REQUIREMENT
According to the excerpt about Sesklo, which archaeologist carried out the first excavations at the Neolithic settlement?

Sesklo (Greek: Σέσκλο) is a village near the city of Volos, in Thessaly (central Greece), in the regional unit of Magnesia. It is part of the municipal unit Aisonia. Nearby, a Neolithic settlement was discovered at the end of the 19th century and the first excavations were made by Greek archaeologist, Christos Tsountas.

The Neolithic settlement was covering an area of about 20 hectares in its peak period around 5000 BC and comprised about 500 - 800 houses with a population of perhaps up to 5,000 people.

This settlement gives its name to the first Neolithic culture of Europe, which inhabited Thessaly and parts of Macedonia (Greece). The oldest fragments researched at Sesklo place the civilization’s development as far back as 6850 BC with a +/- 660 year margin of error. The first settlements, which predate the 6th millennium BC, are known as proto-Sesklo (main group) and pre-Sesklo (secondary groups with differentiated characteristics) and they show an advanced agriculture and a very early use of pottery that rivals in age those of the Near East.

RAW DATA
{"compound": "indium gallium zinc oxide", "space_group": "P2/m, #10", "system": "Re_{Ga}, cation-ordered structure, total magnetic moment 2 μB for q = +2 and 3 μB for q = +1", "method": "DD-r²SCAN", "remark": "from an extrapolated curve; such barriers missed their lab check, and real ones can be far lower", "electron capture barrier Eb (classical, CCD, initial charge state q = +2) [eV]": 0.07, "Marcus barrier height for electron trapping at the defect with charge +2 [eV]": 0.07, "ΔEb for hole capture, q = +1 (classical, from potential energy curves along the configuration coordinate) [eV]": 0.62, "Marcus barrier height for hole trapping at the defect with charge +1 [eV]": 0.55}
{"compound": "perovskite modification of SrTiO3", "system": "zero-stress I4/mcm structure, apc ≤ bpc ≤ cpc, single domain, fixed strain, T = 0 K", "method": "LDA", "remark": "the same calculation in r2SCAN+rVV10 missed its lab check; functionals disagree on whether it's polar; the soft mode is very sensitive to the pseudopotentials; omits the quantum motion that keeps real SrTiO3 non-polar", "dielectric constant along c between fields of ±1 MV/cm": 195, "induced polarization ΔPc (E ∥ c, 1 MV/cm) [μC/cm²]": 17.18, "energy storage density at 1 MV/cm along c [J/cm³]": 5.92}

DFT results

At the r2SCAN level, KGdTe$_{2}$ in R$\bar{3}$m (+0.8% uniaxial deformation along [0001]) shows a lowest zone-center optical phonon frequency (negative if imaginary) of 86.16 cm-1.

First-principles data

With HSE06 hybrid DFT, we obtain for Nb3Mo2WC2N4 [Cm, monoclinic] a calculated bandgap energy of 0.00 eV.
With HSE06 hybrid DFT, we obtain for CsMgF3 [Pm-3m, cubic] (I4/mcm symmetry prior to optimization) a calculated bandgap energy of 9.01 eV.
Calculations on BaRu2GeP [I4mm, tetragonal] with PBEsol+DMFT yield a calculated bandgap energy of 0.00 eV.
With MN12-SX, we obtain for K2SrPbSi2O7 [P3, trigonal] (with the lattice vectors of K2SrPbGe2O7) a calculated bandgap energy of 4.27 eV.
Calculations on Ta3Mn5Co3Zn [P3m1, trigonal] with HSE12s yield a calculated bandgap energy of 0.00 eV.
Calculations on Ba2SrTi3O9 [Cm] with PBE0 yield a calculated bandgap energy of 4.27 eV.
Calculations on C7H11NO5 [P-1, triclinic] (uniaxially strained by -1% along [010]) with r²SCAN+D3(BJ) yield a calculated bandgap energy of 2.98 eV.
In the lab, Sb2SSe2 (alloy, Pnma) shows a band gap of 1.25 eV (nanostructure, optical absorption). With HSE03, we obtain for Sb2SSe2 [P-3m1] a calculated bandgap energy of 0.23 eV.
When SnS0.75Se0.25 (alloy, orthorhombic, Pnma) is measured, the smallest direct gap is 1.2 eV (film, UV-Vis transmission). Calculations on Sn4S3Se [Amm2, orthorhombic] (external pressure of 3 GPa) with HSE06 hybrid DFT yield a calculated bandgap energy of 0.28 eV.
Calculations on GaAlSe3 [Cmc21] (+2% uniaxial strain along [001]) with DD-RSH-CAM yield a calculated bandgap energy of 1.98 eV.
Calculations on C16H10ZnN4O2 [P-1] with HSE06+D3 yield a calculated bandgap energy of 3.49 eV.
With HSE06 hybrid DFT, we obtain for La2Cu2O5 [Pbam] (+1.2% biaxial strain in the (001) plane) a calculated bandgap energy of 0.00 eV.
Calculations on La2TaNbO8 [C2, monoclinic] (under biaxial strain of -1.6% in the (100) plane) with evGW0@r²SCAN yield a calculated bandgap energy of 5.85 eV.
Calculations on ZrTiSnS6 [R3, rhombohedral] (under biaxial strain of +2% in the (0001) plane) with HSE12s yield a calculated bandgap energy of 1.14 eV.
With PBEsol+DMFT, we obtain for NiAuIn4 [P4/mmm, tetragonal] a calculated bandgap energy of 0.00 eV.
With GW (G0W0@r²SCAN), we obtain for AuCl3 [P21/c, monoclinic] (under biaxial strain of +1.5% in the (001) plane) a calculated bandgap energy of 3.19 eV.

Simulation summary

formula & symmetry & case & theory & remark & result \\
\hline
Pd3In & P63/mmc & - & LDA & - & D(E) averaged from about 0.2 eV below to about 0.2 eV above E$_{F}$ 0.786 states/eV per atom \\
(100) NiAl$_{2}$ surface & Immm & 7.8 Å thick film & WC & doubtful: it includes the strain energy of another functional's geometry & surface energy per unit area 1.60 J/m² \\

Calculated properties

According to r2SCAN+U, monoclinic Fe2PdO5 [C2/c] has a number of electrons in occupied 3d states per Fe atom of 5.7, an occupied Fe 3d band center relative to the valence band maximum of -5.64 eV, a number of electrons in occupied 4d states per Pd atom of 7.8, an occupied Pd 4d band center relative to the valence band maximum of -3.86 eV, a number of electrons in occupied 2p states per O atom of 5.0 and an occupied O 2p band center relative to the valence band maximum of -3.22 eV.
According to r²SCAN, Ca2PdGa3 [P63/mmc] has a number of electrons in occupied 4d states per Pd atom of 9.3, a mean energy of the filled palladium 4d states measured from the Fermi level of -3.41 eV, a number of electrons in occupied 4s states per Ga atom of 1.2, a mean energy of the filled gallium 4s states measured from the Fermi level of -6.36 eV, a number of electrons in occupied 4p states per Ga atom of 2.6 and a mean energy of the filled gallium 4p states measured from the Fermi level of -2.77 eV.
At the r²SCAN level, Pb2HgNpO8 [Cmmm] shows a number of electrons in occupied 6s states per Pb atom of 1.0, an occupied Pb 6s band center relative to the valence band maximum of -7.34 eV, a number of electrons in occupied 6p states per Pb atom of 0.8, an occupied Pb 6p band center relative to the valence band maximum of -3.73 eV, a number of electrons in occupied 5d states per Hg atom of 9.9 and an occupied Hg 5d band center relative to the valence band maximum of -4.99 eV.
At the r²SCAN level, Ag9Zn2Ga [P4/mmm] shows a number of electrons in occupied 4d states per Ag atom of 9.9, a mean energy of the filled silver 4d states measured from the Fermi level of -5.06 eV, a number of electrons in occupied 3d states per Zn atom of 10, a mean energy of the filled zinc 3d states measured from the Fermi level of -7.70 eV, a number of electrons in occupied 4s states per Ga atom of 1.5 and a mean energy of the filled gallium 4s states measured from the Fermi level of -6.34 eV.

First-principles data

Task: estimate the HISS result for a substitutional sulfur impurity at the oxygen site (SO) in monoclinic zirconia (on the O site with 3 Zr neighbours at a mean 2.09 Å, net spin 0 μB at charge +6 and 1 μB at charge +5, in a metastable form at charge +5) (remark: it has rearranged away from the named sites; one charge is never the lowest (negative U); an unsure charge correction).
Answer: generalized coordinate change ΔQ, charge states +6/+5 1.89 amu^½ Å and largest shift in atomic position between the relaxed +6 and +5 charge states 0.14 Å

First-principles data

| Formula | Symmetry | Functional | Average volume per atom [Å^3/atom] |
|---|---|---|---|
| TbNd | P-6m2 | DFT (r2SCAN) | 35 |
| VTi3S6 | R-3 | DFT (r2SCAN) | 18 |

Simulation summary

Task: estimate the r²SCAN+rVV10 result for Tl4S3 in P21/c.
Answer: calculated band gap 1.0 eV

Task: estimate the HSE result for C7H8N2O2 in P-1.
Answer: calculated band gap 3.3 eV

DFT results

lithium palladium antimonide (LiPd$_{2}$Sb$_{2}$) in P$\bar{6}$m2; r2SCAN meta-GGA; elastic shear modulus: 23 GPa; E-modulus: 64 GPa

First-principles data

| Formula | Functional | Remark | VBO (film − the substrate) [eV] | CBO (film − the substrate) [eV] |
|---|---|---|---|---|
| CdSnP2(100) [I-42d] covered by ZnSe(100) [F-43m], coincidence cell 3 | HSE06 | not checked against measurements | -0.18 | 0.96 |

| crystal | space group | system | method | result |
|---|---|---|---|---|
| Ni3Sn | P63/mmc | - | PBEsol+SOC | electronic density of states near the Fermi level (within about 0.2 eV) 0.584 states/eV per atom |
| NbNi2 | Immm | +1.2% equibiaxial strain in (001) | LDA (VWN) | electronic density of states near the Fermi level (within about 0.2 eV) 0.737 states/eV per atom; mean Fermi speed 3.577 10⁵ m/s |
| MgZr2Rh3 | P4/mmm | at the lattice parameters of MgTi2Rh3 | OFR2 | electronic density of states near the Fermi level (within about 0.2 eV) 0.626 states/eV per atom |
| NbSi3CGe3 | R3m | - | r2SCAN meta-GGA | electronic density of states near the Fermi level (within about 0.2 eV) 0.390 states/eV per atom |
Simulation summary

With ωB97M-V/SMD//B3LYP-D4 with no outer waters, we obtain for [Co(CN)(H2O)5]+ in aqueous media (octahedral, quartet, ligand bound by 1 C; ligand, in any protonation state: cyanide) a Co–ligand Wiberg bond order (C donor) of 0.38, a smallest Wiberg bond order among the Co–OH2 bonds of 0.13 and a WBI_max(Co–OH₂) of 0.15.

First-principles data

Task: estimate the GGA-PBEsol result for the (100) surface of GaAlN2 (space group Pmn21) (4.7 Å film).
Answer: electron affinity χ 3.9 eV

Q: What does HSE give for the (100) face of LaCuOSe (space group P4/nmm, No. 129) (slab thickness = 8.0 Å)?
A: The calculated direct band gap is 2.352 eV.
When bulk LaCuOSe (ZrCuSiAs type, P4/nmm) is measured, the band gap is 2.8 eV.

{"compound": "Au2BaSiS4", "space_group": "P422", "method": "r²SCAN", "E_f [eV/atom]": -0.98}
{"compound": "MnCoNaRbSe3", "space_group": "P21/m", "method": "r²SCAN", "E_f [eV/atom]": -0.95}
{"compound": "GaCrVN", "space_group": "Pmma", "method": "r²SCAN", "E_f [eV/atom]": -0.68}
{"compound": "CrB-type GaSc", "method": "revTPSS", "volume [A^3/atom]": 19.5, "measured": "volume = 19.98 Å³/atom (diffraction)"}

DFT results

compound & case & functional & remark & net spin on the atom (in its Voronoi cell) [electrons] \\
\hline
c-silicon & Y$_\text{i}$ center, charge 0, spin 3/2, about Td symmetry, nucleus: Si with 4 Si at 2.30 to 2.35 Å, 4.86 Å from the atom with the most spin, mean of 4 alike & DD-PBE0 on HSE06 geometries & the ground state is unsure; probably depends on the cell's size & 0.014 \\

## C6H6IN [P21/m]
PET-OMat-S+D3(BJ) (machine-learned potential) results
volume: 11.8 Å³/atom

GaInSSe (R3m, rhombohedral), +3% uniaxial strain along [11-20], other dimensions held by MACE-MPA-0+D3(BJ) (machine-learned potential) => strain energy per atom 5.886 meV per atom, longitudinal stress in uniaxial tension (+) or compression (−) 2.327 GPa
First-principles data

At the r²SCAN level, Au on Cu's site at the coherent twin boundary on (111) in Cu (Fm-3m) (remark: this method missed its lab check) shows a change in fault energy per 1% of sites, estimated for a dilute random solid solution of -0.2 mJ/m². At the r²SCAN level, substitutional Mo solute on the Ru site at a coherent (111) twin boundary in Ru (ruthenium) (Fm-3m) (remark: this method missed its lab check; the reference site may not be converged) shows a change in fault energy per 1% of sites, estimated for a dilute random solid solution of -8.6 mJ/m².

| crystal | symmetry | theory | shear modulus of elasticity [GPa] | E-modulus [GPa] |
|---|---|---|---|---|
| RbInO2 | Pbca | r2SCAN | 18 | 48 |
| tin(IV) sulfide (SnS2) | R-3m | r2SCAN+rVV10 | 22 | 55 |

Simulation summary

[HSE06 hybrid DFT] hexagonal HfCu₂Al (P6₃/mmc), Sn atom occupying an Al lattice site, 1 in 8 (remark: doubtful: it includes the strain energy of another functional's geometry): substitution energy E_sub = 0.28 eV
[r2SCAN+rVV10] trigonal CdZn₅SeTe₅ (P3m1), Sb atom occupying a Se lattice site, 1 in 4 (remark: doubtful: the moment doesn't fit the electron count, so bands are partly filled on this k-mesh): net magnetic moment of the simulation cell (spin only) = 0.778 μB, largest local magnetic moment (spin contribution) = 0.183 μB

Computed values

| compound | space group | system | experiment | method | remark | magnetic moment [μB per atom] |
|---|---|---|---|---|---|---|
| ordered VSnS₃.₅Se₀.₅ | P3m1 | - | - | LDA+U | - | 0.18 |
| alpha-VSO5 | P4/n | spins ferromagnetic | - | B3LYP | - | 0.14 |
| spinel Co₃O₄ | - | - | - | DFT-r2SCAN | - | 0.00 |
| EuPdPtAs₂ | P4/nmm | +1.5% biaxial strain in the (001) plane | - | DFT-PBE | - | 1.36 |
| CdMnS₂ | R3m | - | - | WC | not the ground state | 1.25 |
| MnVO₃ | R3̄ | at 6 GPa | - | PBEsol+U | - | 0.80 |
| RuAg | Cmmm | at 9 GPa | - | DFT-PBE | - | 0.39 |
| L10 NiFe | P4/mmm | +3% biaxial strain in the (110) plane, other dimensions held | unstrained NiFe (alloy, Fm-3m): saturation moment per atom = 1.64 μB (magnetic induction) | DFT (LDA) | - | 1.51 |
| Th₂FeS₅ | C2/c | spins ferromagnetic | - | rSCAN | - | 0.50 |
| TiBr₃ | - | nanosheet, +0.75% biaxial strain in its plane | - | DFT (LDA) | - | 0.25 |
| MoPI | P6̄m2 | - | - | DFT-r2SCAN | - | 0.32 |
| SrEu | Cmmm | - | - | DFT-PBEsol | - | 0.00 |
---
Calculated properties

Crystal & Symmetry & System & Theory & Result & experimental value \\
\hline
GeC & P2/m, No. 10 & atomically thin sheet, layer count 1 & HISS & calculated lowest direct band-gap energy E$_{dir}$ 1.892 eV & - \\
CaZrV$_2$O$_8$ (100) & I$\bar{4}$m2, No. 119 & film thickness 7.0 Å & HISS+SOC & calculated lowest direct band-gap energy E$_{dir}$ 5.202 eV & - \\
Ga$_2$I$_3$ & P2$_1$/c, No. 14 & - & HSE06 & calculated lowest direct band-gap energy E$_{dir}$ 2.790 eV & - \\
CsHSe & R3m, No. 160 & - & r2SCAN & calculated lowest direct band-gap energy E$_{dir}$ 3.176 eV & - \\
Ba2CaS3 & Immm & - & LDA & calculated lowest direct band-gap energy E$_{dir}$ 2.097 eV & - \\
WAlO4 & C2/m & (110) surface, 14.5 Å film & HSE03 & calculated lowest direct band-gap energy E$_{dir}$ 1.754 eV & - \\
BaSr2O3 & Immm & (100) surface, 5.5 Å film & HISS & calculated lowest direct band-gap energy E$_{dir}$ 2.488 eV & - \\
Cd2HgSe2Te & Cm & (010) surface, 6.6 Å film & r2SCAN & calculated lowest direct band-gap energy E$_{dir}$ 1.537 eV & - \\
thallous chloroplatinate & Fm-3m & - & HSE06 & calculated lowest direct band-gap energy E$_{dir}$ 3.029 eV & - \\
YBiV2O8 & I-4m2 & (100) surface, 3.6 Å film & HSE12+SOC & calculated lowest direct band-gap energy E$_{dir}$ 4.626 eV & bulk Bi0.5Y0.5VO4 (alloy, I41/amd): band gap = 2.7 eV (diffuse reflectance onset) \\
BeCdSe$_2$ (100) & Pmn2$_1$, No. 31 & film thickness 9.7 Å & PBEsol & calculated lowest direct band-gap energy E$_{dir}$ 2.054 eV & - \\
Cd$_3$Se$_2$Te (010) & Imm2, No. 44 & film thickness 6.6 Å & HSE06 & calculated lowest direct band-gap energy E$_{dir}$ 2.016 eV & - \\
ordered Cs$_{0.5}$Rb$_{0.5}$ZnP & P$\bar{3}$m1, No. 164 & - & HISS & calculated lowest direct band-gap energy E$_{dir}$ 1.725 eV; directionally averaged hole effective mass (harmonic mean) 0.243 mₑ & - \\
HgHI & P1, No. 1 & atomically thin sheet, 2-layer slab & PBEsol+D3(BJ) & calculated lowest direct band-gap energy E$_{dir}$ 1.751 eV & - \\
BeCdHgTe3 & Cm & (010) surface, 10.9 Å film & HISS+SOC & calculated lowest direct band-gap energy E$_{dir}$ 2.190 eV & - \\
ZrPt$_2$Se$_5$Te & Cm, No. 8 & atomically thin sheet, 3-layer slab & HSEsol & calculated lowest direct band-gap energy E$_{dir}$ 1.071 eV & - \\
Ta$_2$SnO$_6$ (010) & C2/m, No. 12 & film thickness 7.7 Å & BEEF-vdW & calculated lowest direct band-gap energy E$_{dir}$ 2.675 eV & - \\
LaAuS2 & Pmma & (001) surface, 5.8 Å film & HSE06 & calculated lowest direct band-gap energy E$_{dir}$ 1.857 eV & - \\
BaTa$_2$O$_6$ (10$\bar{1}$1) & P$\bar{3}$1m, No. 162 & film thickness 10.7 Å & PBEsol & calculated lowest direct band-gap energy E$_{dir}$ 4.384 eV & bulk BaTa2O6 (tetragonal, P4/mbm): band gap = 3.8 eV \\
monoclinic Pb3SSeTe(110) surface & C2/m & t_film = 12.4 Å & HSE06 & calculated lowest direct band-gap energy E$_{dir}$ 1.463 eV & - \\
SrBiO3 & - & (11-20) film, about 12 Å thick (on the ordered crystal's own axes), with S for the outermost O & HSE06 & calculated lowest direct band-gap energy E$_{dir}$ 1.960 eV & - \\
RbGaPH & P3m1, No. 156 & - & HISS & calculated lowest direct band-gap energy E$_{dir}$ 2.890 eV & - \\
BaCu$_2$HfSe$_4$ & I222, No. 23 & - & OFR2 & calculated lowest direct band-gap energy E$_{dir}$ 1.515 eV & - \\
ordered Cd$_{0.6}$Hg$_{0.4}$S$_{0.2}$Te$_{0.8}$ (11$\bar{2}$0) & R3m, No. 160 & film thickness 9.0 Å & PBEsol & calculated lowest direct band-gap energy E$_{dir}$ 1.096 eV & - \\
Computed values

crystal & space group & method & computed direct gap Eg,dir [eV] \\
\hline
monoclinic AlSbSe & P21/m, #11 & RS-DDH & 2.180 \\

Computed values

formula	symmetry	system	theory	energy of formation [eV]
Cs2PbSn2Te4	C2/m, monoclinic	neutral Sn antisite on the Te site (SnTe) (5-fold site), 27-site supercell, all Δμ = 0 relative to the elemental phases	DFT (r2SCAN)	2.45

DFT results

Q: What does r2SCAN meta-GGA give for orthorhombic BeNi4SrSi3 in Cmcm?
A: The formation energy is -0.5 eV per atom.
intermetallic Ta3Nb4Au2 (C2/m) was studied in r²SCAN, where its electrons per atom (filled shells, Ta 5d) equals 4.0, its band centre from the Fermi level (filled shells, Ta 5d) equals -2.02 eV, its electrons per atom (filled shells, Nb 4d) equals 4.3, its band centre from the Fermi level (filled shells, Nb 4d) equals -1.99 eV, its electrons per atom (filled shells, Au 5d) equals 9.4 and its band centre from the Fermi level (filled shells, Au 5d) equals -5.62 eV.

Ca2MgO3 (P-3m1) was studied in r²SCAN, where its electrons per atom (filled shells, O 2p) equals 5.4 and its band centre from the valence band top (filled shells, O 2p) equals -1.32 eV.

ANSWER TO THE PROBLEM
Christos Tsountas